TASK DIRECTIONS —
List all the purposes by which each job is to be classified under "Categorize Jobs" in the excerpt on workload profiling and data usage patterns.

This script will produce CSV files (aws_s3_inventory.csv and aws_regional_inventory.csv) that give you a solid foundation for your assessment. You can easily extend it to include other services like RDS, Lambda, and Step Functions.

Phase 2: Analyzing Usage, Dependencies, and Complexity

With your inventory in hand, the real analysis begins. This phase is about understanding how your assets are used, who uses them, and how they connect to each other.

  1. Workload Profiling:

    • Categorize Jobs: Classify each job (Glue, EMR, etc.) by its purpose: simple ETL, complex transformations, machine learning model training, interactive analytics, reporting.
    • Analyze Runtimes and Frequency: Use AWS CloudWatch metrics to determine how long each job runs and how often. A job that runs for 5 minutes every hour has different requirements than one that runs for 8 hours once a month.
    • Identify Code Complexity: Review the code for your most critical and long-running jobs. Are they using standard Spark SQL, or do they have complex UDFs (User-Defined Functions), heavy use of RDDs, or custom libraries? This will directly influence the refactoring effort.
  2. Data Usage Patterns:

    • Hot vs. Cold Data: Use S3 Storage Class Analysis and S3 Access Logs to determine which data is frequently accessed ("hot") and which is archival ("cold"). This helps in planning data layout and caching strategies in Databricks.
    • Data Lineage and Dependencies: This is one of the most critical and challenging steps. You need to map the flow of data. What S3 paths does a Glue job read from? Where does it write its output? Which downstream job consumes that output? Tools like AWS CloudTrail (for API calls) and parsing your job scripts can help, but this often requires manual investigation and interviews with your data teams. Create a Directed Acyclic Graph (DAG) diagram to visualize these dependencies.

DATA —
gas-phase reaction Ti(iBu)(OMe)3 → Ti(OMe)3 + iBu by PBE0-D3(BJ) => reactant Ti-C distance to the leaving group 2.091 Å, overall Wiberg-Mayer bond order between the leaving ligand and the rest of the complex 0.84, relaxed force constant of the bond that breaks 181 N/m, q_Bader(leaving ligand) in the reactant -0.45 e, electronic dissociation energy to unrelaxed fragments 287 kJ mol⁻¹
gas-phase dissociative electron attachment e⁻ + Si(NMe2)(OMe) → Si(NMe2) + OCH3⁻ by PBE0-D3(BJ)//ωB97X-D3(BJ) (remark: not checked against measurements) => reaction threshold energy from thermochemistry at 0 K 2.95 eV
single Rh atom on freestanding monolayer 1H-WS₂ with one W and three adjacent S atoms removed from the upper face, at the site where it settles coming from above, 77 atoms per repeat unit of the sheet by r2SCAN+rVV10 => E_HOMO − E_vac (atom side) -5.55 eV, ε_LUMO relative to E_vac on the atom's side -5.26 eV
InGaZnO₄ (P2/m), (Vac(Zn) + Al(Ga)) complex, Ga and Zn ordered in rows, charge -1, spin 1/2, about C1 symmetry, nucleus: Ga with 4 O at 1.83 to 1.89 Å, 2.39 Å from the atom with the most spin by hybrid DFT (HSE06) (remark: this charge is never the stable one; the isotropic part lacks core polarization) => ⁶⁹Ga isotropic hyperfine coupling -55.4 MHz, anisotropic part (A∥ − a_iso)/2 of the ⁶⁹Ga hyperfine interaction 1.07 MHz
shorted MIM capacitor with a wurtzite Al₀.₇₅Sc₀.₂₅N(0001) dielectric and Cu(111) electrodes, film: 8 cation layers, single domain, alloy ordering: zigzag minority-cation chains, electrodes: FCC Cu strained to film, interfaces: abrupt by r2SCAN+rVV10 (remark: not checked against measurements) => out-of-plane electric field in the film (negative when opposite to the polarization) 0.4 MV/cm
In-Ga-Zn oxide (amorphous, 1:1:2 metal atomic ratio), O atom (bonded to 1 Ga and 2 Zn; 2.64 Å from the defect) at an O vacancy holding two H (charge 0; as two H on metals; the missing O was bonded to 3 In and 1 Zn; nearest metals In at 2.1 Å, Zn at 2.3 Å, In at 2.5 Å, In at 2.6 Å and Zn at 3.4 Å) by DFT (r2SCAN) (remark: such values missed their lab check; a learned potential made the glass; includes a lasting rearrangement of the glass; the sign means little, as η is near 1) => ¹⁷O C_Q -3.08 MHz, electric field gradient asymmetry parameter 0.99
WH₂ adsorbate on W(110) by optB88-vdW//rev-vdW-DF2 (remark: the same calculation in rev-vdW-DF2 missed its lab check) => formation energy using bulk tungsten and the gas-phase H₂ molecule as references -0.19 eV
diamond-cubic Ge (Fd3̄m), Li(Ge) defect, net charge -3, off-centre Li in the optimised geometry, akin to an interstitial with an adjacent vacancy by DFT (r2SCAN) (remark: rough, as its electronic state depends on the k-points; rough, as an atom is too loosely held to be harmonic; sensitive to a small gap between the defect's levels) => Li self-force constant along the softest principal axis 2.3 eV/Å², on-site force constant of Li along the intermediate principal axis 3.7 eV/Å², Li self-force constant along the stiffest principal axis 3.8 eV/Å²
gas-phase negative ion formation via e⁻ + AsFCl₂ → AsFCl + Cl⁻ by PBE0-D3(BJ)//ωB97X-D3(BJ) (remark: not checked against measurements) => reaction threshold energy from thermochemistry at 0 K -0.21 eV
first intermediate in the aqueous cleavage of the Ge-N bond of Ge(OH)3-NHGe(OH)3 (a cluster model of the oxidised surface of a nitride of Ge) by water, 3 further explicit waters, in pure water, associative path; at this point: adduct by ωB97M-V/SMD//B3LYP-D4 => Ge-N Wiberg bond order (bond to the leaving group) 0.53, charge of the central Ge in Knizia's intrinsic atomic orbital scheme 1.71 e, q_IAO(leaving N) -0.89 e
wurtzite GaN doped with 50% Sc on the cation sites, (0001) film, -3% epitaxial strain, one Ga₂₄Sc₂₄N₄₈ SQS supercell by DFT (r2SCAN) (remark: not checked against measurements) => longitudinal sound velocity v_33^D 7.29 km/s
the aqueous cleavage of the Si-O bond of SiF2-O in the ring SiF2O(SiH2O)2 (a cluster model of strained SiO2) by acid hydrolysis with H3O⁺, 3 further explicit waters, etchant at 1 mol/L, associative path by ωB97M-V/C-PCM//B3LYP-D4 (remark: this method missed its lab check; probably too high, as the hydronium must stay beside the bond) => G(reactant complex) − G(separated reactants) at 25 °C 38.1 kJ mol⁻¹, G_rel of the 1st intermediate (adduct, T = 25 °C, referenced to separated reactants) 80.2 kJ mol⁻¹, ΔG(TS2, 2 H transfers) vs. separated reactants at 25 °C 81.3 kJ mol⁻¹, ΔG of the second intermediate vs. separated reactants (adduct, 25 °C) 76.9 kJ mol⁻¹, ΔG(separated reactants → product complex) at 25 °C 39.9 kJ mol⁻¹
polar orthorhombic (Pca2_1) ZrO₂, Y on 6.25% of cation sites, Ce on 3.12% of cation sites, compensating O vacancies on 1.56% of O sites, no applied stress, random alloy modelled by one Zr₂₉Y₂CeO₆₃ SQS, single-domain, axis convention: 1 the longest axis, 3 parallel to P on the fluorite-referenced branch by r2SCAN+rVV10 (remark: not checked against measurements) => elastic stiffness constant C44 79 GPa, elastic stiffness constant C55 76 GPa, elastic stiffness constant C66 106 GPa
HfSiO4 (I41/amd), interstitial Al by DFT (r2SCAN) (remark: the guest may have taken a host atom's site) => shortest Al–O bond length, q = -1 1.67 Å, shortest Al–O bond length, q = -3 1.71 Å
otherwise clean Si (001)-2×1 surface with +3.0% in-plane lattice strain, reaction SiH2Cl* → SiH2* + Cl* (decomposition of an adsorbed fragment; the group's Cl moves to a surface Si atom that is three or more bonds from its site, and its Si atom bonds to a surface Si atom that is two bonds from its site) at the two atoms of one dimer (Si-SiH2Cl and Si-Cl), surface cell area 2.51 nm² by r2SCAN+rVV10 (remark: a bare dimer is flat rather than buckled in some state; on this stretched face a flat dimer may be lower; the path was followed in a higher electronic state) => d_Cl-Si (new bond, final state) 2.08 Å, r(Si-Si), bond formed, in the product geometry 2.42 Å
Si-O cleavage by aqueous HF/CH3COOH in a Si(OH)₂F-OSiH₃ cluster representing SiO₂, microsolvated by 3 additional H2O, c(preassociated etchant) = 1 mol/L, associative path by ωB97M-V/SMD//B3LYP-D4 (remark: this method missed its lab check) => electronic energy of the entrance-channel complex relative to the separated-reactant asymptote -45.7 kJ mol⁻¹, E_el(TS1, Si-F formation) − E_el(separated reactants) -29.5 kJ mol⁻¹, relative electronic energy of the first intermediate (adduct, separated reactants = 0) -59.5 kJ mol⁻¹, ΔE_elec of the H-transfer transition state TS2 vs. separated reactants -38.1 kJ mol⁻¹, electronic energy of the second intermediate (adduct) relative to the isolated reactants -43.9 kJ mol⁻¹, electronic energy of TS3 (Si-O bond cleavage) relative to the separated reactants -32.8 kJ mol⁻¹
the gas-phase dissociation GeMe3(OCH2CF3) → GeMe3 + OCH2CF3 by B2GP-PLYP-D3(BJ)//ωB97X-D3(BJ) (remark: not checked against measurements) => bond cleavage energy at 0 K 4.25 eV
SiF₂ adsorbate on Ir(211) by rev-vdW-DF2 => minimum bond length from adsorbed-species silicon to surface iridium 2.37 Å, intra-adsorbate F–Si bond length 1.60 Å
InGaZnO4 (R3m) with Ti on 11.1% of the Ga sites (1.4×10²¹ cm⁻³), crystal with Ga and Zn in separate layers, periodic array of neutral dopants, at the undoped r2SCAN lattice, no spin-orbit coupling by DFT (r2SCAN) (remark: not checked against measurements) => E_F − E_CBM of the pure host at equal electron concentration with a homogeneous compensating background charge 1.344 eV
model 2 of the a-SiO₂/a-InGaZnO₄ interface with a nearby oxygen vacancy, 5.4 Å into the amorphous SiO2 from interface 1, total charge 0, reaction: Si-Si + H2O → Si-OH + H-Si by DFT (r2SCAN) (remark: one path at one site in one model; may include a change elsewhere in the stack; only H's modes are counted; not checked against measurements) => ΔE_ZPE‡ (forward, H) -0.158 eV, ΔE_ZPE‡ (forward, D) -0.112 eV, zero-point energy correction to the reverse barrier for hydrogen -0.102 eV, zero-point energy correction to the reverse barrier for deuterium -0.072 eV, ΔE_ZPE (reaction, H) -0.056 eV, ZPE correction to the reaction energy (D) -0.040 eV
In-Ga-O in the amorphous phase (In:Ga at. ratio 3:1), O atom (bonded to 4 In; 3.97 Å from the defect) at interstitial H (charge -1; as a hydroxyl; nearest metals In at 2.6 Å, In at 2.7 Å, In at 2.8 Å, In at 2.9 Å and In at 3.1 Å) by LAK on r2SCAN geometries (remark: such values missed their lab check; a learned potential made the glass; it may ionize in a larger cell; metals trap two of the electrons, and in HSE06 such forms are almost never as stable as charge +1) => ¹⁷O C_Q -1.77 MHz
gas-phase bond fission of CH₂FCF₂ yielding C₂HF₃ + H, parent molecule: 1,1,2-trifluoroethyl radical by CCSD(T)//ωB97X-D3(BJ) (remark: not checked against measurements) => bond cleavage energy at 0 K 1.81 eV
free-standing (111) slab of polar orthorhombic (Pca21) HfO₂ with 5 cation layers, [001] polar axis, 1 N per 45 Å² cell replacing O on the positive side, each paired with one H⁺ added to the negative side by r2SCAN+rVV10 (remark: not checked against measurements) => ⟨d_M–O⟩ for μ_2-O at the positive polar surface 2.01 Å, average q_Bader of O bound to 2 cations (P+ face) -1.29 e, ⟨d_M–O⟩ for μ_3-O at the positive polar surface 2.16 Å, average q_Bader of O bound to 3 cations (P+ face) -1.34 e, ⟨d_M–O⟩ for μ_4-O at the positive polar surface 2.15 Å, average q_Bader of O bound to 4 cations (P+ face) -1.34 e
oxygen vacancy near the a-HfO₂/a-InGaZn₄O₇ interface, at a depth of 1.0 Å in amorphous HfO₂ from interface 1, with 2 Hf and 1 Zn nearest neighbors, E_F = E_VBM of a-InGaZn₄O₇, relative to molecular O₂ by HISS (remark: one site in one model; not checked against measurements) => E_form(q = 0) 5.76 eV
the gas-phase dissociation WH2F4 → WHF4 + H by ωB97M-V//ωB97X-D3(BJ) (remark: not checked against measurements) => bond cleavage energy at 0 K 2.01 eV
gas-phase dissociative ionization e⁻ + BMe(NMe3) → BMe + NMe3⁺ + 2 e⁻ by CCSD(T)//ωB97X-D3(BJ) (remark: not checked against measurements) => reaction threshold energy from thermochemistry at 0 K 8.38 eV
W native oxide, modeled as a-WO₃ with 4.1 OH/nm², reaction [C2H3O2]* + HfCl4 → Cl* + [C2H3O2]HfCl3 at a full inhibitor layer of acetic acid (bound by AcOH + OH* → C2H3O2* + H2O; 3.4 per nm²), less one molecule per cell,, 1.46 nm² surface unit cell by r2SCAN+rVV10 (remark: not checked against measurements; a structure isn't fully relaxed; from a constrained structure, not a true saddle; one patch of a glass that a learned potential made) => reaction barrier from the adsorbed state 1.23 eV
Si-substituted Pca2₁ ZrO₂, 3.12% of cation sites, stress-free cell, one SQS of composition Zr₃₁SiO₆₄, uniform +P to -P reversal, polar ↔ spacer layers by DFT (r2SCAN) (remark: the same calculation in r2SCAN+rVV10 missed its lab check; real films switch at far lower fields) => intrinsic E_c from the steepest slope of the path (forward) 5.9 MV/cm, intrinsic coercive field from max. dE/dP along the path, backward switching 5.8 MV/cm
net deposition reaction WCl₆ (g) + 7 SiHCl₃ (g) -> WSi₂ (s) + 5 SiCl₄ (g) + 7 HCl (g) by rev-vdW-DF2 (remark: this method missed its lab check, putting depositions too far uphill) => ΔE_el for the reaction 1.07 eV, Gibbs reaction energy at 200 °C, all gases at 1 bar each -1.16 eV, Gibbs reaction energy at 300 °C, all gases at 1 bar each -1.59 eV, Gibbs reaction energy at 400 °C, all gases at 1 bar each -2.03 eV
the gas-phase dissociative ionization e⁻ + Mo(CO)3(PMe3) → Mo(CO)2(PMe3)⁺ + CO + 2 e⁻ by ωB97M-V//ωB97X-D3(BJ) (remark: not checked against measurements; far from the other functionals) => reaction threshold energy from thermochemistry at 0 K 8.13 eV
gaseous ZnMeBr, name: bromo(methyl)zinc by binary-encounter-Bethe (BEB) theory on Hartree-Fock orbitals with an ωB97M-V threshold (remark: not checked against measurements) => total electron impact ionisation cross-section at 12 eV 0.713 Å², total electron impact ionisation cross-section at 15 eV 2.17 Å², total electron impact ionisation cross-section at 20 eV 4.61 Å², total electron impact ionisation cross-section at 30 eV 7.57 Å², total electron impact ionisation cross-section at 50 eV 9.80 Å², total electron impact ionisation cross-section at 70 eV 10.1 Å²
amorphous In-Ga-Zn oxide (In:Ga:Zn = 4:2:3), In atom (neighbours O at 2.05, 2.10, 2.14, 2.14 and 2.29 Å; nearest metal Ga at 2.95 Å; 4.74 Å from the defect) at an O vacancy (charge +1; the missing O was bonded to 1 In, 1 Ga and 2 Zn; nearest metals Ga at 1.7 Å, Zn at 2.1 Å, Zn at 2.2 Å, In at 2.4 Å and Zn at 3.5 Å) by DFT (r2SCAN) (remark: not checked against measurements; a learned potential made the glass; this method's Ga and In couplings were 30 to 70% too small in two measured radicals; the isotropic part lacks core polarization; this form is never the stable one in HSE06) => isotropic part of the ¹¹⁵In hyperfine tensor 117 MHz, principal value of A(¹¹⁵In) with the smallest magnitude 114 MHz, middle eigenvalue of the In-115 hyperfine matrix (ordered by magnitude) 114 MHz, principal value of A(¹¹⁵In) with the largest magnitude 123 MHz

EXERCISE OUTPUT —
The purposes are simple ETL, complex transformations, machine learning model training, interactive analytics, and reporting.